Some critics seem to take all of this as an indication that Beethoven ultimately lost his thread of connection to the spiritual subject matter of the Mass. But can we really dismiss these surprising diversions so easily? Or might there be an overarching reason for their appearance?
Prominent music historian Joseph Kerman certainly thinks there is good reason for Beethoven’s unusual flights of fancy in the final movement.
“This is the notorious operatic battle scene which turns the Mass into an anti-war manifesto – with a prayer, as the composer puts it, for outer as well as for inner piece,” asserts Kerman. “…Its resolution is not entirely secure. But it holds out hope against hope.”

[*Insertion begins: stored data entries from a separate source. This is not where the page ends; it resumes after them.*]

an α-In2Se3-type monolayer of In2S3, at +1% biaxial strain, uniform polarization reversal at fixed lattice, starting with the fourfold metal below and sixfold above, s is the path length over all atoms | r2SCAN+rVV10 (remark: not checked against measurements) | electrostatic potential offset of the upper vacuum from the lower vacuum at path coordinate s = 2.17 Å -0.38 V | electrostatic potential offset of the upper vacuum from the lower vacuum at path coordinate s = 2.45 Å 0.00 V
aqueous cleavage of the Si-O bond of SiF2-O in the ring SiF2O(SiH2O)3 (a cluster model of SiO2) by HF2⁻, 3 added explicit waters, c(etchant) = 1 mol/L, along the associative path | PBE0-D3(BJ)/SMD//B3LYP-D4 (remark: this method missed its lab check; the change with temperature is unreliable) | log10 k (Eyring, per bond, k in s⁻¹, 80 °C, 1 M etchant) 6.3
alpha-aluminum oxide, F–vacancy defect pair (F_{O}–V_{Al}), charge -1, spin 1/2, about C1 symmetry, nucleus: O with 3 Al at 1.87 to 1.94 Å, with the most spin | HSE06 | ¹⁷O A-tensor eigenvalue of smallest magnitude 70.0 MHz | oxygen-17 hyperfine interaction tensor eigenvalue with the middle absolute value 70.4 MHz | largest-magnitude principal value of the ¹⁷O hyperfine tensor -300 MHz | A_iso^core(¹⁷O) 103 MHz
amorphous In-Ga-Zn oxide (In:Ga:Zn = 1:3:2), Ga atom (bonded to 4 O; 3.69 Å from the defect) at an O vacancy holding two H (charge +2; as one H on metal and a hydroxyl; the missing O was bonded to 2 In, 1 Ga and 1 Zn; nearest metals Ga at 1.7 Å, In at 2.2 Å, Zn at 2.6 Å, In at 2.7 Å and Ga at 3.7 Å) | LAK on r2SCAN geometries (remark: such values missed their lab check; a learned potential made the glass) | ⁷¹Ga quadrupolar coupling constant C_Q -18.5 MHz
Pca2₁ HfO2 with 6.25% La on cation sites, compensated by vacancies on 1.56% of O sites, (001) growth plane, -1% biaxial strain, disorder represented by a single quasi-random Hf30La2O63 supercell | HSE06 on r2SCAN+rVV10 geometries (remark: not checked against measurements) | calculated bandgap energy (counting any defect levels) 5.08 eV
vitreous HfO2, reaction Hf-O + H2 → Hf-H + H-O of one molecule with one Hf-O bond, one bond chosen for a low-lying TS, d(Hf–O) = 2.35 Å, ∠Hf–O–Hf = 101° and 139° from this bond, 6 O on the attacked Hf, 3 Hf on the leaving O | transition-state theory on r2SCAN+rVV10 (remark: not checked against measurements; a learned potential made the glass; no tunnelling or back reaction) | log₁₀(k0/s⁻¹) at 25 °C, with the zero-point term absorbed into the prefactor k0 13.9 | log₁₀(k0/s⁻¹) at 400 °C, with the zero-point term absorbed into the prefactor k0 13.1 | log₁₀(k0/s⁻¹) at 900 °C, with the zero-point term absorbed into the prefactor k0 12.8
(111) surface of iridium carrying 5.9 Cl per nm² on the terrace, etch step *IrCl3 + *Cl → IrCl4(g) (the Ir is an adatom, and takes Cl from the terrace), in-plane supercell area: 1.02 nm2 | rev-vdW-DF2//r2SCAN+rVV10 (remark: not checked against measurements; the open-shell product is less sure) | overall barrier including desorption (largest rise from any state to a later one) 4.20 eV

It is an intriguing observation, and one that ties in well with Beethoven’s personal spirituality. Though not a particularly religious man, Beethoven believed in the spiritual power of music to transcend and inspire. “It is not necessary to follow habitual usage,” he wrote to Count Dietrichstein, the imperial intendant of music, “when the purpose is sincere adoration of God.” In other words: If the spirit moves, let it move in its own way.
Turning back to the Ninth Symphony, one sees just as many unusual twists and turns (not least of them the inclusion of a chorus); the fourth movement even includes its own – more obvious – military band moment. Perhaps, then, the problem that critics have with the Missa Solemnis is its basis in the traditional Latin text of the Mass.
It’s as if the composer simply wore the wrong clothes to church.
“All his music was to him religious,” wrote Hanslick. “In art he always felt himself to be in a church, and that is why, in this particular case, it did not occur to him to don specifically churchly raiment.”
If that is Beethoven’s greatest sin, let’s rejoice. Come as you are, and hear one of the great works of religious reverence in the history of Western culture.